Categories: esteem, thinking too much

“When did you realize you were your mother’s clone?” – old friend of mine on Facebook upon viewing this picture

Yeah. THE picture. The one burned into my brain at the thought of my mom. The one that I made drawings of her based off of then presented them to her as a gift. What torture it must have been for her. That I held her in that frozen vision of herself from so many years ago. The image of herself that she had long since lost. That she yearned for. Lamented. I didn’t understand. I was busy worshipping her. All I could see was her beauty. Inside and out. The most selfless, loving, giving, thoughtful, mannered, suppressed person I had ever known. I couldn’t understand that she could not see what I saw. And surely everyone else saw. Except for my Dad. He had jerk-vision and I was certain he couldn’t see her anymore. (And back then… just like that I dismissed it and attributed it to old age…. man. If I’d just paid attention.)

I used to be so aware of us twinning. Me and my mom. More so because EVERYONE kept telling us. But I sincerely couldn’t understand how these people saw that gorgeousness in me. And now since mommy’s been gone, I struggle even harder to see it. She was so polished. So classically beautiful. Would have rivaled Dorothy Dandrige, Lena Horne AND Diahanne Carroll if offered up for comparison. I’m merely a shadow. A faint Xerox you can barely make out.

I can’t see what others see. I struggle to see the connection between Athena and I readily acquiescing to folks who “understand” that she is just a light skinned version of Earl.

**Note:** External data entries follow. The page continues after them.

Neural-network predictions for possibly hypothetical materials (not first-principles results)

compound, symmetry, system, theory, result
Mn₂PtSe₆, P-3m1, (0001) surface plane, ML-RPBE, adsorption energy of O by RPBE 2.31 eV
Sc₄As₃Se, Cmmm, (010) surface plane, ML-RPBE, adsorption energy of O by RPBE 0.01 eV
TiS₆Te, R3m, (0001) surface plane, an ML model of the study of adsorption in HSE06 (starting from r2SCAN's structures), adsorption energy of COOH by HSE06 0.22 eV
yttrium disilicide (YSi₂), P-3m1, (01-11) surface plane, an ML model of the study of adsorption in HSE06 (starting from r2SCAN's structures), adsorption energy of F by HSE06 -1.40 eV
ScTi4Mn2, Pm, (001) surface, ML-RPBE, adsorption energy of OH by RPBE -2.14 eV
BaCa₄Ge₃, P4/mmm, (211) surface plane, an ML model of the study of adsorption in HSE06 (starting from r2SCAN's structures), adsorption energy of H by HSE06 -0.67 eV
Ir₂Ti₃Cu₃, Pmmm, (112) surface plane, ML-r2SCAN, adsorption energy of O by r2SCAN -2.31 eV
CeBe2Ge2, I4/mmm, (100) surface, an ML model of the study of adsorption in HSE06 (starting from r2SCAN's structures), adsorption energy of F by HSE06 -2.10 eV
AgYTi2Te6, P-31m, (20-21) surface, an ML model of the study of adsorption in HSE06+D4 (starting from r2SCAN's structures), adsorption energy of H by HSE06+D4 0.44 eV
Hf₉Mg₃Ta₆Pt₂, I4/mmm, (102) surface plane, ML-RPBE, adsorption energy of N by RPBE -2.87 eV
FeSn, P63/mmc, (10-10) surface, ML-RPBE, adsorption energy of H by RPBE -0.40 eV
LiAg₃ZnSi₂S₇, Cc, (010) surface plane, an ML model of the study of adsorption in HSE06 (starting from r2SCAN's structures), adsorption energy of CO by HSE06 -0.38 eV
Y₇AuN₂, P4/mmm, (001) surface plane, an ML model of the study of adsorption in HSE06 (starting from r2SCAN's structures), adsorption energy of S by HSE06 -3.88 eV
LaNi₂Si, R-3m, (10-14) surface plane, ML-RPBE, adsorption energy of CO by RPBE -1.67 eV
zinc sulfide (ZnS), Fm-3m, (100) surface plane, an ML model of the study of adsorption in HSE06+D4 (starting from r2SCAN's structures), adsorption energy of CO by HSE06+D4 -0.35 eV
MgIn, R-3m, (10-14) surface plane, an ML model of the study of adsorption in HSE06 (starting from r2SCAN+rVV10's structures), adsorption energy of O by HSE06 -1.01 eV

I have never been able to see myself in others in this way. But maybe it’s best for me now as I prepare to fashion myself into someone I have never met. Morph into the real me. Maybe to me she doesn’t look like anyone else, but I pray that to my daughter she doesn’t eventually look like broken dreams and compromises. She should look like a fighter. They are typically not pretty. They are bloodied and bruised and hard on the eyes. They don’t always say the right thing, but they say what they mean. And ultimately they put their survival and success first. They don’t wait for others to champion them.

I pray this is what you’d hope I would learn on my own by you staying silent about this path, mom. I went the long way. But I think I am closer than ever now.

Happy Birthday.

Used the picture of the broken mirror above because my mother owned a similar one that I used to look in to CONSTANTLY
Above:  My actual mirror.   40 some odd years later.  Unbroken.